Kristian Saucier, 31, who spent a year in federal prison for taking photos in classified areas of a nuclear attack submarine, filed an action Monday in U.S. District Court in Albany, N.Y., seeking a jury trial or $20 million in damages.
"I've always contended that I made a mistake by mishandling classified information," Saucier said by phone Monday afternoon. "My complaint is other people weren't held to the same standard."
Saucier, who now lives in Arlington, Vt., with his wife, Sadie, 38, and their 2-year-old daughter, must get permission to sue the federal government. Jeremy M. Edwards, a spokesman with the Department of Justice, said by email Monday evening that the department did not have anyone available to explain that process.
Saucier is representing himself. His attorney, Ronald Daigle reportedly had his license suspended for a year, effective July 23, for taking $23,000 from the estate of a deceased person without a retainer or authorization to take the funds, according to the Post-Star, a daily newspaper in Glens Falls, N.Y. Daigle helped Saucier get a pardon from President Donald Trump in March.
Saucier on Monday reiterated arguments he's made in court proceedings and in interviews with news outlets, saying that he was treated more harshly than others in higher positions who've mishandled classified information, such as Hillary Clinton and her use of a private email server, and David H. Petraeus, a retired four-star Army general who gave highly classified journals to his biographer with whom he had an affair, and pleaded guilty to a misdemeanor charge of mishandling classified information.
He claims that he was denied due process under the Fifth Amendment; was denied his right to a speedy and public trial by an impartial jury under the Sixth Amendment, arguing he was not provided a judge advocate general as his counsel; and says his actions should have been handled in a nonjudicial manner by the Navy as is "common practice." He also cites the Fourteenth Amendment in his claim, but that only applies to states, prohibiting them from denying equal protections of the law.

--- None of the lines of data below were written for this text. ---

| 520.75 | A | 524.32 | 517.31 | 4.69 ± 0.33 | 0.56 | O 60%, Al 21%, P 18% |
| 529.20 | A | 532.46 | 525.93 | 4.36 ± 0.23 | 0.51 | O 46%, Al 46% |
| 538.33 | A | 542.67 | 534.12 | 5.71 ± 0.39 | 0.66 | O 57%, Al 38% |
| 538.54 | A | 542.23 | 534.94 | 4.87 ± 0.32 | 0.56 | O 48%, Al 39% |
| 554.00 | A | 555.55 | 552.27 | 2.19 ± 0.01 | 0.25 | O 53%, Al 42%; stretches Al–O |
| 568.90 | A | 575.15 | 562.52 | 8.44 ± 0.36 | 0.93 | O 66%, Al 27%; stretches Al–O |
| 569.78 | A | 573.21 | 566.40 | 4.55 ± 0.28 | 0.50 | O 56%, Al 37% |
| 575.65 | A | 578.39 | 572.71 | 3.79 ± 0.08 | 0.41 | Al 53%, O 41% |
| 581.51 | A | 584.91 | 578.05 | 4.58 ± 0.21 | 0.49 | O 62%, Al 30%; stretches Al–O |
| 594.91 | A | 598.53 | 590.95 | 5.06 ± 0.05 | 0.53 | Al 49%, O 46%; stretches Al–O |
| 602.05 | A | 606.85 | 596.98 | 6.59 ± 0.17 | 0.68 | O 57%, Al 33%; stretches Al–O |
| 612.22 | A | 616.27 | 608.14 | 5.43 ± 0.27 | 0.55 | O 53%, Al 42%; stretches Al–O |
| 631.26 | A | 636.71 | 625.65 | 7.39 ± 0.29 | 0.73 | O 57%, Al 36%; stretches Al–O |
| 643.18 | A | 647.38 | 638.82 | 5.72 ± 0.21 | 0.55 | Al 45%, O 42%; stretches Al–O |
| 656.87 | A | 660.84 | 652.54 | 5.54 ± 0.05 | 0.53 | O 51%, Al 36%; stretches Al–O |
| 663.22 | A | 668.68 | 657.61 | 7.39 ± 0.30 | 0.70 | O 45%, Al 38%, P 17%; stretches Al–O |
| 669.80 | A | 675.04 | 664.49 | 7.05 ± 0.33 | 0.66 | O 52%, Al 35%; stretches Al–O |
| 675.81 | A | 678.37 | 672.79 | 3.73 ± 0.11 | 0.34 | Al 47%, O 39%; stretches Al–O |
| 679.65 | A | 683.71 | 675.39 | 5.55 ± 0.16 | 0.51 | O 53%, Al 36%; stretches Al–O |
| 683.44 | A | 687.21 | 679.26 | 5.31 ± 0.02 | 0.48 | O 48%, Al 34%, P 18%; stretches Al–O |
| 692.43 | A | 696.08 | 688.43 | 5.10 ± 0.04 | 0.46 | O 49%, Al 34%, P 17%; stretches Al–O |
| 699.43 | A | 705.43 | 693.31 | 8.09 ± 0.36 | 0.72 | Al 46%, O 42%; stretches Al–O |
| 706.25 | A | 709.92 | 702.09 | 5.23 ± 0.06 | 0.46 | O 61%, Al 31%; stretches Al–O |
| 709.01 | A | 712.97 | 704.34 | 5.77 ± 0.18 | 0.51 | O 51%, Al 35%; stretches Al–O |
| 722.11 | A | 728.12 | 715.90 | 8.16 ± 0.31 | 0.70 | O 58%, Al 32%; stretches Al–O |
| 741.20 | A | 747.76 | 734.44 | 8.89 ± 0.34 | 0.75 | O 63%, Al 29%; stretches Al–O |
| 753.26 | A | 759.10 | 746.78 | 8.23 ± 0.01 | 0.68 | O 48%, Al 34%, P 18%; stretches Al–O |
| 765.02 | A | 771.35 | 758.05 | 8.88 ± 0.04 | 0.72 | O 52%, Al 32%, P 16%; stretches Al–O |
| 771.04 | A | 777.16 | 764.63 | 8.36 ± 0.25 | 0.68 | O 64%, Al 27%; stretches Al–O |
| 838.44 | A | 847.65 | 829.03 | 12.43 ± 0.53 | 0.92 | O 77%, Al 22%; stretches Al–O |
| 857.54 | A | 864.28 | 850.27 | 9.35 ± 0.15 | 0.68 | O 78%, Al 20%; stretches Al–O |
| 860.60 | A | 866.87 | 854.18 | 8.47 ± 0.35 | 0.61 | O 83%; stretches Al–O |
| 877.24 | A | 883.24 | 871.07 | 8.13 ± 0.31 | 0.58 | O 76%, Al 23%; stretches Al–O |
| 897.55 | A | 900.69 | 894.13 | 4.38 ± 0.06 | 0.30 | O 78%, Al 15%; stretches Al–O |
| 921.18 | A | 919.19 | 922.90 | -2.48 ± 0.32 | -0.17 | O 71%, P 21%; stretches P–O out of phase |
| 944.47 | A | 949.77 | 938.51 | 7.52 ± 0.05 | 0.50 | O 81%; stretches Al–O |
| 963.22 | A | 963.42 | 961.79 | 1.09 ± 0.76 | 0.07 | O 78%, P 17%; stretches P–O out of phase |
| 1037.02 | A | 1047.25 | 1025.83 | 14.31 ± 0.12 | 0.86 | O 76%, Al 20%; stretches Al–O |
| 1059.38 | A | 1057.23 | 1059.79 | -1.71 ± 1.26 | -0.10 | O 77%, P 18%; stretches P–O |
| 1080.71 | A | 1083.40 | 1076.50 | 4.61 ± 0.78 | 0.27 | O 83%; stretches P–O |
| 1082.65 | A | 1086.19 | 1078.16 | 5.36 ± 0.36 | 0.31 | O 83%; stretches P–O |
| 1095.77 | A | 1099.08 | 1090.28 | 5.88 ± 1.15 | 0.33 | O 69%, P 30%; stretches P–O out of phase |
| 1097.45 | A | 1099.69 | 1093.24 | 4.31 ± 1.10 | 0.24 | O 78%, P 19%; stretches P–O |
| 1108.95 | A | 1112.63 | 1104.54 | 5.40 ± 0.21 | 0.30 | O 72%, P 26%; stretches P–O out of phase |
| 1121.47 | A | 1126.51 | 1114.75 | 7.85 ± 0.71 | 0.44 | O 73%, P 25%; stretches P–O out of phase |
| 1136.73 | A | 1138.39 | 1132.85 | 3.71 ± 1.29 | 0.20 | O 69%, P 29%; stretches P–O out of phase |
| 1143.51 | A | 1149.26 | 1137.48 | 7.86 ± 0.23 | 0.43 | O 65%, P 34%; stretches P–O out of phase |
| 1151.62 | A | 1153.23 | 1148.01 | 3.48 ± 1.16 | 0.19 | O 70%, P 28%; stretches P–O out of phase |
| 1181.09 | A | 1180.27 | 1179.57 | 0.46 ± 1.55 | 0.02 | O 72%, P 27%; stretches P–O out of phase |
| 1188.05 | A | 1194.72 | 1181.09 | 9.10 ± 0.29 | 0.48 | O 63%, P 37%; stretches P–O out of phase |
| 2403.70 | A | 2403.17 | 2403.30 | -0.08 ± 0.62 | 0.00 | N 100%; stretches N–N |
| 2403.87 | A | 2402.62 | 2403.77 | -0.77 ± 0.95 | -0.02 | N 100%; stretches N–N |
| 2429.61 | A | 2412.99 | 2409.20 | 2.53 ± 24.66 | 0.06 | N 100%; stretches N–N |

The slope with pressure (top) and the Grüneisen parameter (bottom) of each mode at Γ of polymorph S1 of Al5N3P2O12. An error bar is half the difference between the slopes from squeezing and from stretching.

The error bars are numerical, and rounded up. They leave out the functional's own error, which is usually the larger, and all effects of temperature.

```
Our DFT code, r²SCAN+rVV10, the forces in the squeezed cell: 44 atoms (P1 at rest), 4×3×3 k-points, 500 eV, 4 s (median of 265 runs) on one NVIDIA H100 GPU
Our DFT code, r²SCAN+rVV10, the forces in the stretched cell: 44 atoms (P1 at rest), 4×3×3 k-points, 500 eV, 4 s (median of 265 runs) on one NVIDIA H100 GPU
```

F14 0.00104 -0.00027 0.00316
F15 0.00515 -0.00068 0.00597
F16 -0.00114 0.00098 0.00332
F17 -0.00356 0.00480 -0.01354
F18 -0.00115 0.00132 0.00315
F19 -0.00099 0.00050 0.00316
F20 0.00130 -0.00082 0.00337
F21 -0.01227 0.00846 0.01688
F22 0.00064 -0.00087 0.00286
F23 -0.00088 0.00054 0.00303
F24 -0.00109 0.00015 0.00316
F25 0.00024 -0.00172 0.00279
F26 0.00174 0.00073 -0.00340
F27 0.00063 -0.00033 0.00287
F28 0.00087 -0.00083 0.00310
Ni1 -0.00089 0.01964 0.03382
Ni2 0.00305 -0.00057 0.01171
Ni3 0.00038 -0.00013 -0.00596
Ni4 0.00135 -0.00102 -0.00502
Ni5 -0.00059 0.00016 -0.00567
Ni6 0.00227 -0.00230 -0.00565
Ni7 0.02882 -0.02021 0.05162
Ni8 0.00017 0.00025 -0.00645
Fe1 0.00063 -0.00002 -0.00780
Fe2 -0.00059 0.00027 -0.00636
Fe3 -0.00093 0.00056 -0.00671
Fe4 -0.00104 0.00198 -0.00496
Fe5 0.00101 0.02169 0.04676
Fe6 0.00054 -0.00085 -0.00645
Fe7 -0.02518 -0.01650 0.02664
Fe8 -0.00047 0.00024 -0.00596
Fe9 -0.00251 -0.00105 0.02899
Fe10 0.00057 -0.00055 -0.00621
O1 -0.00430 -0.01346 0.01342
O2 0.01316 -0.00550 -0.18931
O3 0.00705 0.00921 0.01179
O4 -0.00215 -0.00761 -0.02234

O2 moved by 0.00111 0.00084 -0.01493; energy -116547.075753
F1 -0.00012 0.00308 -0.00151
F2 0.00069 -0.00063 -0.00282
F3 0.00743 -0.00298 0.01526
F4 0.00138 -0.00026 -0.00311
F5 0.00168 -0.00063 -0.00279
F6 -0.00110 0.00071 -0.00294
F7 0.00085 0.00237 0.00331
F8 -0.00104 0.00119 -0.00349
F9 0.00133 -0.00088 -0.00314
F10 0.00124 -0.00058 -0.00320
F11 -0.00148 -0.00022 -0.00322
F12 0.00551 -0.00562 -0.00442
F13 -0.00121 0.00093 -0.00297
F14 -0.00118 0.00115 -0.00305
F15 -0.00603 -0.00086 -0.00531
F16 0.00130 -0.00079 -0.00258
F17 0.00460 -0.00465 0.01525
F18 0.00134 -0.00098 -0.00288
F19 0.00110 -0.00079 -0.00299
F20 -0.00096 0.00065 -0.00277
F21 0.01318 -0.00878 -0.01739
F22 -0.00134 0.00037 -0.00266
F23 0.00121 -0.00076 -0.00312
F24 0.00110 -0.00136 -0.00297
F25 -0.00109 0.00102 -0.00346
F26 -0.00159 0.00168 0.00301
F27 -0.00158 0.00110 -0.00330
F28 -0.00138 0.00052 -0.00311
Ni1 0.00089 -0.01633 -0.03602
Ni2 -0.00047 0.00144 -0.01559
Ni3 -0.00049 0.00040 0.00579
Ni4 -0.00173 0.00009 0.00489
Ni5 0.00035 -0.00054 0.00612
Ni6 -0.00180 0.00229 0.00563
Ni7 -0.02578 0.01921 -0.05231
Ni8 -0.00073 0.00048 0.00516
Fe1 0.00000 0.00040 0.00502
Fe2 0.00094 -0.00054 0.00630
Fe3 0.00089 -0.00032 0.00579
Fe4 0.00009 -0.00076 0.00384
Fe5 -0.00147 -0.02724 -0.04673
Fe6 -0.00094 0.00038 0.00581
Fe7 0.02220 0.01373 -0.02976
Fe8 0.00096 -0.00073 0.00671
Fe9 0.00856 0.00325 -0.03331
Fe10 -0.00115 0.00062 0.00635
O1 0.00476 0.01321 -0.00920
O2 -0.01872 0.00561 0.18911
O3 -0.00786 -0.00854 -0.00682
O4 -0.00231 0.00995 0.02557

O3 moved by 0.01500 -0.00005 -0.00004; energy -116547.075985
F1 0.00020 -0.00043 0.00045
F2 -0.00017 -0.00024 -0.00009
F3 0.00456 -0.00097 0.00169
F4 0.00027 -0.01058 -0.01166
F5 0.00064 0.00009 0.00014
F6 -0.00010 0.00012 -0.00015
F7 0.00108 0.00214 0.00022
F8 0.00438 0.00169 0.00594
F9 0.00045 -0.00015 -0.00007
F10 0.00024 0.00002 -0.00039
F11 -0.00004 -0.00017 -0.00036
F12 0.03610 -0.00286 0.00841
F13 0.00029 0.00057 0.00003
F14 -0.00015 0.00050 -0.00014
F15 -0.00010 -0.00068 0.00028
F16 0.00014 0.00006 0.00018
F17 0.00445 -0.00746 -0.00898
F18 -0.00085 0.00203 -0.00066
F19 0.00009 -0.00022 -0.00009
F20 0.00010 -0.00004 0.00011
F21 -0.00036 -0.00021 0.00015
F22 -0.00328 0.00115 -0.00281
F23 -0.00004 -0.00014 -0.00025
F24 0.00008 -0.00066 -0.00010
F25 -0.00050 -0.00034 -0.00051
F26 0.00176 -0.01257 -0.00123
F27 -0.00087 -0.00002 -0.00092
F28 -0.00033 -0.00011 -0.00019
Ni1 0.04246 -0.01755 0.02676
Ni2 0.02767 0.00642 -0.01848
Ni3 -0.00008 0.00015 0.00029
Ni4 0.01124 -0.00235 -0.00089
Ni5 -0.00009 -0.00020 0.00060
Ni6 0.00030 -0.00009 0.00046
Ni7 0.01018 0.00585 0.00007
Ni8 0.00038 0.00213 -0.00222
Fe1 0.02592 0.00870 -0.02171
Fe2 0.00017 -0.00025 0.00027
Fe3 0.00003 0.00008 -0.00006
Fe4 -0.00058 0.00070 -0.00011
Fe5 -0.00114 -0.00364 0.00007
Fe6 -0.00403 0.00020 0.00167
Fe7 -0.00526 -0.00142 -0.00428
Fe8 0.00056 -0.00032 0.00086
Fe9 0.00527 0.00143 -0.00053
Fe10 -0.00036 0.00007 0.00047
O1 0.00838 0.02393 0.01034
O2 -0.00023 0.00601 0.00831
O3 -0.15832 -0.00462 0.01241
O4 -0.01052 0.00426 -0.00336

O3 moved by -0.01500 0.00005 0.00004; energy -116547.075996
F1 0.00085 -0.00030 0.00121
F2 -0.00031 -0.00012 0.00034
F3 -0.00331 -0.00140 -0.00228
F4 -0.00073 0.01128 0.01148
F5 0.00047 0.00011 0.00058
F6 0.00005 0.00003 0.00024
F7 0.00064 0.00155 0.00056
F8 -0.00376 -0.00108 -0.00575
F9 -0.00004 -0.00014 0.00008
F10 0.00010 0.00012 0.00000
F11 0.00010 -0.00029 0.00006
F12 -0.03718 0.00132 -0.00605
F13 -0.00040 -0.00010 0.00026
F14 0.00002 0.00038 0.00026
F15 -0.00071 -0.00083 0.00046
F16 0.00001 0.00013 0.00058
F17 -0.00339 0.00751 0.01052
F18 0.00087 -0.00189 0.00106
F19 0.00002 -0.00007 0.00027
F20 0.00025 -0.00013 0.00052
F21 0.00095 0.00021 -0.00020
F22 0.00237 -0.00160 0.00290
F23 0.00036 -0.00008 0.00018
F24 -0.00007 -0.00056 0.00031
F25 -0.00035 -0.00038 -0.00014
F26 -0.00158 0.01492 0.00100
F27 -0.00009 0.00079 0.00052
F28 -0.00017 -0.00020 0.00020
Ni1 -0.04447 0.02124 -0.03190
Ni2 -0.02251 -0.00399 0.01249
Ni3 -0.00003 0.00011 -0.00048
Ni4 -0.01168 0.00129 0.00052
Ni5 -0.00015 -0.00018 -0.00018
Ni6 0.00021 0.00004 -0.00051
Ni7 -0.00957 -0.00488 -0.00268
Ni8 -0.00083 -0.00140 0.00082
Fe1 -0.02654 -0.00956 0.02068
Fe2 0.00017 -0.00001 -0.00036
Fe3 -0.00008 0.00016 -0.00089
Fe4 -0.00040 0.00054 -0.00100
Fe5 0.00115 0.00007 0.00107
Fe6 0.00360 -0.00073 -0.00233
Fe7 0.00366 -0.00034 0.00090
Fe8 -0.00006 -0.00017 -0.00014
Fe9 -0.00037 -0.00025 -0.00275
Fe10 -0.00023 0.00000 -0.00036
O1 -0.00786 -0.02380 -0.00626
O2 -0.00352 -0.00842 -0.00757
O3 0.15853 0.00319 -0.00483
O4 0.00600 -0.00207 0.00653

O3 moved by -0.00649 0.01352 -0.00001; energy -116547.075994
F1 0.00051 -0.00054 0.00091
F2 -0.00028 -0.00014 0.00037
F3 -0.00167 0.00263 -0.00228
F4 -0.00766 -0.00203 0.00880
F5 0.00049 0.00016 0.00060
F6 0.00005 0.00003 0.00025
F7 0.00105 0.00126 -0.00007
F8 0.00246 -0.00270 0.00140
F9 0.00028 0.00009 0.00006
F10 0.00009 0.00011 0.00002
F11 0.00014 -0.00023 0.00005
F12 -0.01339 -0.00491 0.00231
F13 -0.00016 -0.00003 0.00074
F14 0.00001 0.00036 0.00027
F15 -0.00035 -0.00055 0.00070
F16 -0.00001 0.00016 0.00059
F17 -0.00803 0.00014 0.01089
F18 0.00175 0.00115 0.00281
F19 -0.00002 -0.00010 0.00025
F20 0.00025 -0.00013 0.00053
F21 0.00038 0.00029 0.00042
F22 -0.00194 0.00325 -0.00536
F23 0.00014 -0.00037 0.00010
F24 -0.00007 -0.00055 0.00032
F25 -0.00037 -0.00044 -0.00009
F26 -0.01765 0.03442 -0.00606
F27 -0.00070 0.00078 -0.00006
F28 -0.00012 -0.00020 0.00022
Ni1 -0.03448 0.03408 -0.02971
Ni2 -0.00080 0.01228 -0.00331
Ni3 -0.00004 0.00012 -0.00050
Ni4 -0.00769 0.01870 0.01042
Ni5 -0.00015 -0.00017 -0.00021
Ni6 0.00032 -0.00021 -0.00053
Ni7 -0.00299 0.02629 0.01409
Ni8 0.00253 0.00130 0.00018
Fe1 -0.00337 0.01042 -0.00163
Fe2 -0.00006 0.00001 -0.00047
Fe3 -0.00008 0.00015 -0.00092
Fe4 -0.00053 0.00080 -0.00102
Fe5 -0.00130 -0.00419 0.00011
Fe6 0.00094 -0.00342 -0.00107
Fe7 -0.00042 -0.00514 -0.00058
Fe8 0.00015 -0.00019 -0.00019
Fe9 0.00180 0.00391 -0.00184
Fe10 -0.00023 -0.00001 -0.00039
O1 0.01735 0.01919 -0.00198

Saucier, who was a machinist's mate aboard the USS Alexandria, a Los Angeles-class attack submarine, from September 2007 to March 2012, took a plea deal in May 2016 that stipulated that he admitted to taking six photographs inside the Alexandria's engine room while the submarine was docked in at the Naval Submarine Base in Groton. The submarine is now based in San Diego.
Saucier was convicted of one count of unauthorized retention of national defense information, a felony. He began his yearlong prison sentence on Oct. 12, 2016. He also received an "other-than-honorable" discharge from the Navy, which limits his eligibility for veteran benefits.
The investigation into Saucier started in March 2012, when his cellphone was found at a waste transfer station in Hampton, Conn. After he was interviewed by the FBI and the Naval Criminal Investigative Service in July 2012, he destroyed a laptop computer, a personal camera, and the camera's memory card, according to the government.